_EXCERPTED PASSAGE_
——————
Ghazal, the film made in 1964, is an enchanting romance, set in the backdrop of the traditional poetic contest between Free Verse and traditional Ghazal.
It is a poetic theme that is lyrically presented, capturing the old-world charm. In the Golden Era of Hindi Cinema, the hero invariably is shown as a poet. Perhaps it was so because poetry brings about refinement.
Now this is a theme that requires great poetic flourishes. When Sahir Ludhianvi is the lyricist, he is bound to do justice to the theme. Only Sahir could do full justice to it. He breathes life into the theme, with his magical and memorable compositions.
As the title, itself, suggests, there is scope enough for Ghazals, like Naghma-o-Sher ki saughaat kise pesh karun; Ishq ke garmi-e-jazbaat kise pesh karun; and Rang aur noor ki baraat kise pesh karun. Among the other lilting songs are Unse nazareN mili aur hijaab aagaya and Mujhe yeh phool na de.
——————
_TASKS TO CARRY OUT_
**a.** Check each statement against the passage on the film Ghazal. Reply yes or no to each, and quote exactly the words that decide it.
(i) The film was made in 1954.
(ii) The lyricist is Sahir Ludhianvi.
(iii) In the Golden Era of Hindi Cinema, the hero is invariably shown as a painter.
**b.** Using the passage on the film Ghazal, answer the following, marking the answers the same way.
(i) Between which two forms is the traditional poetic contest that serves as the film's backdrop?
(ii) What does the theme require?
(iii) Which two titles are listed among the other lilting songs?
——————
These calculated values have been blurred a little, so none is exact

Compound; Space group; System; Method; Remark; Result
4H-SiC; -; F on C's site next to a vacancy of Si; approximate HSE06; -; (-2/-3) level measured from the valence band maximum 2.81 eV
α-Al2O3; -; 1NN complex of the Al monovacancy with one Mg atom in place of a host Al atom; approximate HSE06; "Mg_Al–v_Al(+1) can rearrange into a lower defect; the host may rearrange around Mg_Al–v_Al(+1); Mg_Al–v_Al(0) can rearrange into a lower defect; Mg_Al–v_Al can rearrange into a lower defect"; thermodynamic charge transition level (+1/0) from the valence band 1.19 eV
molybdenite (MoS2); P63/mmc; substitutional F on the S sublattice paired with F at a S site; approximate HSE06; -; association energy for F_S(0) + F_S(+1) → F_S–F_S(+1) 0.3 eV
ferroelectric orthorhombic HfO2; -; scandium on the hafnium site paired with zirconium replacing a hafnium atom; approximate HSE06; -; transition level for 0/-1 relative to the VBM 0.98 eV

These calculated values have been blurred a little, so none is exact.

In approximate r²SCAN+rVV10 with HSE06 band edges, the barrier height for holes going from KPrTe₂ to MgPdF₆ associated with R-3m KPrTe2(10-11) on R-3 MgPdF6(11-20) (remark: 4f levels left out) is 2.11 eV.
We consider Sn on Hf's site next to Sr on Hf's site in monoclinic HfO2 (P21/c), for which the approximate PBE0 metastable transition level ε(−1/−2) measured from the VBM is 2.06 eV.
For the In_Ga–Nᵢ pair in GaN (remark: In_Ga–N_i(-1) is lower with its parts further apart), the binding energy E_b for In_Ga⁰ + Nᵢ⁻¹ ⇌ (In_Ga–Nᵢ)⁻¹ (> 0 is attractive) at the approximate DFT-r2SCAN level of theory is -0.2 eV.
For reference, the approximate DFT-r2SCAN dopant energy at the interface relative to that in bulk GaAs for the In₀.₂₅Ga₀.₇₅As/GaAs(001) heterostructure with an interfacial As atom replaced by S (1.56 x 10^14 cm^-2) is about -0.2 eV.
The approximate DFT-HSE06 prediction for the binding energy E_b for neutral defects (> 0 is attractive) of the Al_Zr–Hᵢ pair in HfZrO₄ (Pc, #7, ordered alloy phase) is 4.72 eV.
The approximate r²SCAN+rVV10 with HSE06 band edges functional places the E_F − E_v at the interface for Fm3̄m GeTe(110) covered by Fm3̄m YB₁₂(110) (remark: this method failed a lab check: a barrier's change between two metals on one substrate) at 0.27 eV.
For the As_Ga–Ga_As pair in GaAs, the approximate DFT-HSE06 binding energy E_b for As_Ga⁺¹ + Ga_As⁻¹ ⇌ (As_Ga–Ga_As)⁰ (> 0 is attractive) is about 2.51 eV.
The table lists the approximate HSE06+SOC barrier height for electrons going from In₀.₃₁₂₅Al₀.₅₆₂₅Ga₀.₁₂₅As to InP for the junction between In₀.₃₁₂₅Al₀.₅₆₂₅Ga₀.₁₂₅As and InP grown on InP(001) as -0.52 eV.
With approximate r²SCAN+rVV10 with HSE06 band edges, the barrier height for holes going from ZrNBr to Sb₂Te₂Se for monolayer Sb₂Te₂Se stacked on monolayer ZrNBr (remark: this method failed a lab check: barrier for holes) is -2.03 eV.
For reference, the approximate DFT-HSE06 dopant energy at the interface relative to that in bulk GaN for Sb in place of N at the interface of AlN on GaN(0001) (2.85×10¹⁴ per cm²) is -0.03 eV.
——————
_RESULTS_
**a.**
(i) No: "the film made in 1964"
(ii) Yes: "Sahir Ludhianvi is the lyricist"
(iii) No: "the hero invariably is shown as a poet"

**b.**
(i) Free Verse and traditional Ghazal.
(ii) Great poetic flourishes.
(iii) "Unse nazareN mili aur hijaab aagaya" and "Mujhe yeh phool na de".